Fish & Richardson is the nation's leading patent firm, currently pursuing more than 600 infringement cases.
With his background, Davis will fit right in. He's currently the chief judge of the Eastern District of Texas, the nation's leading patent litigation venue, playing host to 1,425 suits last year.
If you're looking to join a prominent patent firm, you couldn't ask for a better stepping stone than the one Davis used. As a patent judge with a hot docket, you get to meet all the big players in patent litigation – and they get to meet you and size you up and see what you've got to offer.
So, East Texas now has another distinction. In addition to being a mecca for patent trolls, we now are serving as a training and placement service for patent judges who want to transition to the private sector.
We take no joy, however, in the appeal that our community has for trolls, the attorneys who represent them, and the judges who hear their often dubious cases, because we know that what attracts them repels almost everyone else.
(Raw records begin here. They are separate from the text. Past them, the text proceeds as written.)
Simulation summary

Q: What does r2SCAN+rVV10 give for a surface Ir atom (bonded to 9 Ir, and to Cl of the adsorbate; level with the adsorbate-free surface's top heavy atom; one of 6 alike) beside reacted SnCl4 (split into Cl3Sn (on Ir) and Cl (on Ir)) on adsorbate-free Ir (111) facet (coverage 0.98 per nm²) (remark: other products may be lower)?
A: The d_min(Ir–Ir) is 2.64 Å, the upper end of the Ir–Ir bond-length range is 2.78 Å and the interatomic distance of the Ir-Cl bond (substrate to adsorbate) is 2.50 Å.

Calculated properties

ZrNBr (zirconium nitride bromide) (space group No. 166); r2SCAN+rVV10; ΔHf -1.94 eV per atom
As2TeS2 (space group No. 12); rev-vdW-DF2; ΔHf -0.10 eV per atom
CaPdSn2 (space group No. 63); DFT (r2SCAN); ΔHf -0.69 eV per atom
Ca3Mn2O7 (space group Cmc21); r2SCAN+U; ΔHf -2.68 eV per atom
zinc-blende magnesium selenide; DFT (r2SCAN); ΔHf -1.47 eV per atom; vs lab value: MgSe (Fm-3m): formation enthalpy -293 kJ/mol (powder, tabulated experimental enthalpy)
Mn4Co3 (space group No. 139); DFT (r2SCAN); ΔHf -0.15 eV per atom
Mn2FeGe3 (space group No. 65); DFT (r2SCAN); ΔHf -0.08 eV per atom
Ti6NbRh5 (space group No. 71); DFT (r2SCAN); ΔHf -0.73 eV per atom
Zr5CrSb2 (space group I4/mcm); DFT (r2SCAN); ΔHf -0.54 eV per atom
Sc3SiN2 (space group No. 194); DFT (r2SCAN); ΔHf -1.65 eV per atom
W3CrB3 (space group No. 63); DFT (r2SCAN); ΔHf -0.35 eV per atom
La2Zr2O7 (space group Fd-3m); DFT (r2SCAN); ΔHf -3.80 eV per atom; vs lab value: formation enthalpy -4102 kJ/mol (powder, 298 K, high-temperature oxide melt drop solution calorimetry)
B3 beryllium sulfide; r2SCAN+rVV10; ΔHf -1.24 eV per atom; vs lab value: formation enthalpy -234.3 kJ/mol (298 K)
hexagonal cadmium telluride; DFT (r2SCAN); ΔHf -0.57 eV per atom; vs lab value: CdTe (F-43m): formation enthalpy -92 kJ/mol, or -0.477 eV/atom (298 K)
NaSrAs (space group No. 189); DFT (r2SCAN); ΔHf -1.07 eV per atom
SrLa2Sc2O7 (space group P42/mnm); hybrid DFT (HSE06); ΔHf -3.52 eV per atom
Calculated properties

According to DFT-HSE06, rhombohedral Fe2Co2Pd3 in R3m (under biaxial strain of +2.4% in the (0001) plane, other dimensions fixed) has a magnetization M of 1.65 Bohr magnetons per atom.

According to SCAN, inverse Heusler Fe2CoSi has a magnetization M of 1.25 Bohr magnetons per atom. When it is measured, the saturation moment per atom is 1.22 μB (polycrystal, 5 K, SQUID magnetometry at 5 T).

At the PBEsol+SOC level, tetragonal CdMnSi in P4/nmm (using the MgMnSi cell parameters) shows a magnetization M of 0.62 Bohr magnetons per atom.

At the DFT-r2SCAN level, orthorhombic Fe12GaGe3 in Imm2 (spins antiparallel between neighbouring (010) planes) shows a magnetization M of 0.01 Bohr magnetons per atom.

According to DFT-PBEsol, triclinic FeVAs2O8F2 in P-1 has a magnetization M of 0.36 Bohr magnetons per atom.

At the WC level, tetragonal HoSe in I4/mmm (+2% strain applied along the [100] axis) shows a magnetization M of 0.00 Bohr magnetons per atom.

According to AM05+U, monoclinic CsGdSeS in P2/m has a magnetization M of 1.75 Bohr magnetons per atom.

At the DFT-HSE06 level, trigonal CoSb2O6 in P-31m shows a magnetization M of 0.33 Bohr magnetons per atom.

According to DFT-HSE06, monoclinic HfVO4 in C2/m has a magnetization M of 0.17 Bohr magnetons per atom.

At the HISS level, MgRh4CoGa2 in P4/mmm (+1.2% shear strain between [001] and [110]) shows a magnetization M of 0.40 Bohr magnetons per atom.

At the WC level, orthorhombic VTe in Cmcm (+2.4% strain along the [100] axis, no transverse cell relaxation) shows a magnetization M of 0.00 Bohr magnetons per atom.

According to DFT-r2SCAN, hexagonal TiFeSb in P63mc (remark: doubtful) has a magnetization M of 0.41 Bohr magnetons per atom.

According to DFT-r2SCAN, FeSbO4 in I41md (on the lattice of FeBiO4) (remark: doubtful: a missing or small moment may come from starting with too little spin, or none) has a magnetization M of 0.54 Bohr magnetons per atom.

At the DFT-HSE06 level, hexagonal Gd2O3 in P-3m1 (strained +3.6% in shear between [11-20] and [1-100]) shows a magnetization M of 2.80 Bohr magnetons per atom.

According to optB88-vdW, β-CrPO4 in Cmcm (spins antiparallel between neighbouring (110) planes) has a magnetization M of 0.00 Bohr magnetons per atom.

At the DFT (LDA) level, tetragonal Ti2Mn2Co2GaAl in P-4m2 shows a magnetization M of 0.23 Bohr magnetons per atom.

{"formula": "RbMnAuS₂", "sg": "No. 67", "xc": "r2SCAN+rVV10", "net magnetization [μ_B/atom]": 0.00}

In fact, we're in favor of anything that will reduce the appeal East Texas has for these self-serving characters.
One promising measure is the Innovation Act, federal legislation supported by Texan John Cornyn that would reduce the incentives for filing frivolous patent infringement lawsuits. The law stands a good chance of passage now that Harry Reid is no longer Senate Majority Leader.
Last year, Reid blocked consideration of a bipartisan patent reform bill.
Cornyn lamented that Reid had “allowed the demands of one special interest group to trump a bipartisan will in Congress and the overwhelming support of innovators and job creators.”
That one special interest group can trump the will of most East Texans has to be stopped.